Market sources said the group, which operates in 31 markets across the Caribbean and Asia Pacific regions, saw its earnings before interest, tax, depreciation and amortisation (Ebitda) fall by 8 per cent in the financial year to $1.03 billion, as it continued to be weighed down by currency weakness across some of its main markets.
However, the group experienced what it will hope was the beginning of a turnaround in the fourth quarter, when Ebitda rose 6 per cent on the same period last year to $280 million. This marked the first period of year-on-year earnings growth for Digicel since early 2015.
When currency effects were stripped out, earnings increased 14 per cent during the final three months of the financial year, driven by cable television and broadband income, as well as its business-solutions arm.
Huge job cuts
In February, Digicel outlined plans to cut more than 1,500 jobs, or 25 per cent of its staff, over 18 months as it seeks to reboot earnings and lower the burden of its $6 billion-plus debt pile. The cost-cutting programme, Project Swan, is based around moving functions scattered across its various markets to four regional hubs.
The restructuring charge taken last year is believed to cover the bulk of the programme. The group also entered a multi-year deal with Chinese telecommunications equipment and systems group, ZTE, earlier this year to upgrade its network in a deal that is expected to see it lower its capital investment costs in each of the next few years.
Digicel had a net debt level of $6.2 billion at the end of March, according to the sources, with its debt-to-Ebitda ratio falling to 5.8 times from just north of 6 times in December. The group has made a commitment to investors to lower this ratio to 4.5 times by March 2019.
High capital spending
Having spent billions of dollars in recent years investing in its network, capital expenditure fell by about €170 million last year to €430 million. Fitch, a leading credit ratings agency, noted last month that Digicel had been dogged by having “negative” free cash flow in recent years due to high capital spending on fibre networks, thus making it difficult to chip away at its debt mountain.

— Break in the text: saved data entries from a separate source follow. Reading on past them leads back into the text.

With r2SCAN+U, we obtain for Fr3UBr6 (P21/c) a U magnetic moment of 2.79 μ_B.

Calculations on Au₂SiS₃ (Cmc2₁, #36) with r2SCAN+rVV10 yield a single-crystal elastic constant C44 of 43.8 GPa, a single-crystal elastic constant C55 of 13.7 GPa and a single-crystal elastic constant C66 of 4.8 GPa.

Computed values

Within r2SCAN+rVV10, Hg2Ti2O(PO4)2 (#87) is found to have an enthalpy of formation of -2.42 eV/atom.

Calculated properties

When CdI2-type CoBr₂ is calculated with vdW-DF3-opt2, the volume is 23.2 Å³ per atom.
We ran PBEsol on spinel FeCr₂O₄ and found that its volume is 10.1 Å³ per atom. In the lab, it shows a volume of 10.50 Å³/atom (diffraction).
When double perovskite Ba₂MgWO₆ is calculated with BEEF-vdW, the volume is 13.8 Å³ per atom. Measurements on it find a volume of 13.32 Å³/atom (diffraction).
When alpha-BeSO₄ is calculated with r2SCAN, the volume is 11.6 Å³ per atom. Measurements on it find a volume of 11.59 Å³/atom (diffraction).
We ran HSEsol on orthorhombic strontium tin selenide (Sr₂SnSe₅) in No. 18 and found that its volume is 26.4 Å³ per atom. Experiment gives Sr2SnSe5 (P21212) a volume of 26.77 Å³/atom (293 K, diffraction).
We ran r2SCAN on monoclinic Pb₇O₄(BO₃)Br₃ in No. 15 and found that its volume is 21.8 Å³ per atom. Experiment gives it a volume of 21.17 Å³/atom (293 K, diffraction).
When cubic magnesium nickel carbide (MgNi₃C) in No. 221 is calculated with vdW-DF3-opt2, the volume is 10.9 Å³ per atom.
When monoclinic cesium mercury iodide (Cs₂Hg₃I₈) in No. 8 is calculated with optB88-vdW, the volume is 45.2 Å³ per atom. As measured, it has a volume of 45.23 Å³/atom (294 K, diffraction).
We ran r²SCAN+D4 on orthorhombic GeS in No. 62 and found that its volume is 21.3 Å³ per atom. In the lab, it shows a volume of 20.48 Å³/atom (diffraction).
We ran r²SCAN+U+rVV10 on monoclinic MoOCl₂ in No. 12 and found that its volume is 19.9 Å³ per atom.
We ran PBE+D3 on Heusler Ni2VSn in Fm-3m and found that its volume is 13.3 Å³ per atom. As measured, it has a volume of 13.74 Å³/atom (diffraction).
We ran HSEsol on β-BeI₂ and found that its volume is 34.3 Å³ per atom. As measured, it has a volume of 33.01 Å³/atom (diffraction).
We ran PBE on CoP2 in P21/c and found that its volume is 13.1 Å³ per atom.
We ran HSEsol on USi3 in Pm-3m and found that its volume is 15.9 Å³ per atom. In experiments on USi3 (Pm-3m), the volume is 16.44 Å³/atom (diffraction).
We ran LAK on pseudo-hollandite TlCr₅Se₈ and found that its volume is 22.9 Å³ per atom. When it is measured, the volume is 20.76 Å³/atom (diffraction).
When otavite (CdCO3) in R-3c is calculated with PET-MAD (a learned potential that was trained on r²SCAN), at its own relaxed structure and not DFT's, the volume is 11.5 Å³ per atom. In the lab, CdCO3 (R-3c) shows a volume of 11.39 Å³/atom (diffraction).
When tetragonal mercury indium telluride (HgIn₂Te₄) in No. 121 is calculated with rVV10, the volume is 36.6 Å³ per atom. In the lab, HgIn2Te4 (I-4) shows a volume of 33.81 Å³/atom (diffraction).
When farringtonite (Mg₃(PO₄)₂) is calculated with MACE-MPA-0 (a learned potential that was trained on PBE), at its own relaxed structure and not DFT's, the volume is 12.7 Å³ per atom. When it is measured, the volume is 12.24 Å³/atom (296 K, diffraction).
We ran OFR2 on rock-salt NaBr in No. 225 and found that its volume is 25.2 Å³ per atom. Experiment gives it a volume of 26.65 Å³/atom (305 K, diffraction).
When Sc5Si3 in P63/mcm is calculated with MACE-MPA-0 (a learned potential that was trained on PBE), at its own relaxed structure and not DFT's, the volume is 19.8 Å³ per atom.
We ran MACE-MPA-0 (a learned potential that was trained on PBE), at its own relaxed structure and not DFT's on fluorite-type LaH₂ in No. 225 and found that its volume is 14.8 Å³ per atom. When LaH2 (Fm-3m) is measured, the volume is 15.09 Å³/atom (diffraction).
When Er2CdS4 in Fd-3m is calculated with r²SCAN+rVV10, the volume is 24.5 Å³ per atom. When it is measured, the volume is 24.42 Å³/atom (diffraction).
We ran r²SCAN+rVV10, at 300 K with vibrations on clausthalite (PbSe) and found that its volume is 29.5 Å³ per atom. Measurements on it find a volume of 28.45 Å³/atom (120 K, diffraction).
We ran PBE+D3 on B1 BaSe and found that its volume is 35.6 Å³ per atom. In experiments on it, the volume is 35.94 Å³/atom (diffraction).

First-principles data

At the r²SCAN+rVV10 with HSE06 band edges level, a vacancy on the Zn sublattice in Ag2ZnSiTe4 in I-4 (at the chemical potential limit most favorable to the defect) (remark: further charges may be stable) shows a formation energy with the Fermi level at midgap of -0.01 eV.

At the r²SCAN with HSE06 band edges level, a H self-interstitial in Rb4Mg3H10 in Cmce (equilibrated with the crystal's decomposition phases) shows a formation energy with the Fermi level at midgap of 1.37 eV.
First-principles data

Co5Ga6Rh [Cmmm, orthorhombic] / r2SCAN / V/N: 12.0 A^3/atom
C14H34N12O12S4 [P-1, triclinic] / r²SCAN+rVV10 / V/N: 8.9 A^3/atom
Al2HfIr3 [P4/mmm, tetragonal] / r2SCAN / V/N: 14.7 A^3/atom
ScSe3 [Cmcm, orthorhombic] / r²SCAN+rVV10 / V/N: 21.1 A^3/atom
Bi2MgSr [P4/nmm, tetragonal] / r²SCAN+rVV10 / V/N: 31.6 A^3/atom
B4CaW [Pbam, orthorhombic] / r2SCAN / V/N: 10.5 A^3/atom
S6Sb2Ta3 [P63/mcm, hexagonal] / r2SCAN / V/N: 22.1 A^3/atom
Sc2TeSe [P-6m2] / r2SCAN / V/N: 23.1 A^3/atom
Fe2Hf3Mn7 [R-3m, rhombohedral] / r2SCAN / V/N: 14.8 A^3/atom
BaIn11Sn [C2/m, monoclinic] / r2SCAN / V/N: 28.4 A^3/atom
Ba3NaO6Pa [R-3c, rhombohedral] / r2SCAN / V/N: 18.3 A^3/atom
Ag2Co3La8 [P2/m, monoclinic] / r2SCAN / V/N: 29.9 A^3/atom
BaCr6S8 [R-3, rhombohedral] / r2SCAN / V/N: 19.6 A^3/atom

Last month the group raised $1.255 billion in long-term debt to allow it repay existing borrowings that were due to be repaid by 2020. The deal would give it significant financial headroom as it focuses on the massive restructuring programme.
Mr O’Brien, who set up Digicel in 2001, received $1.1 billion in dividends from the group in the three years to the middle of 2015.
Digicel’s $2 billion of bonds due to be repaid in 2020 surged 1.7 per cent, sending the market interest rate, or yield, down from 10.2 per cent to below 9.7 per cent, the lowest since Mr O’Brien scrapped a planned flotation of the group in October 2015.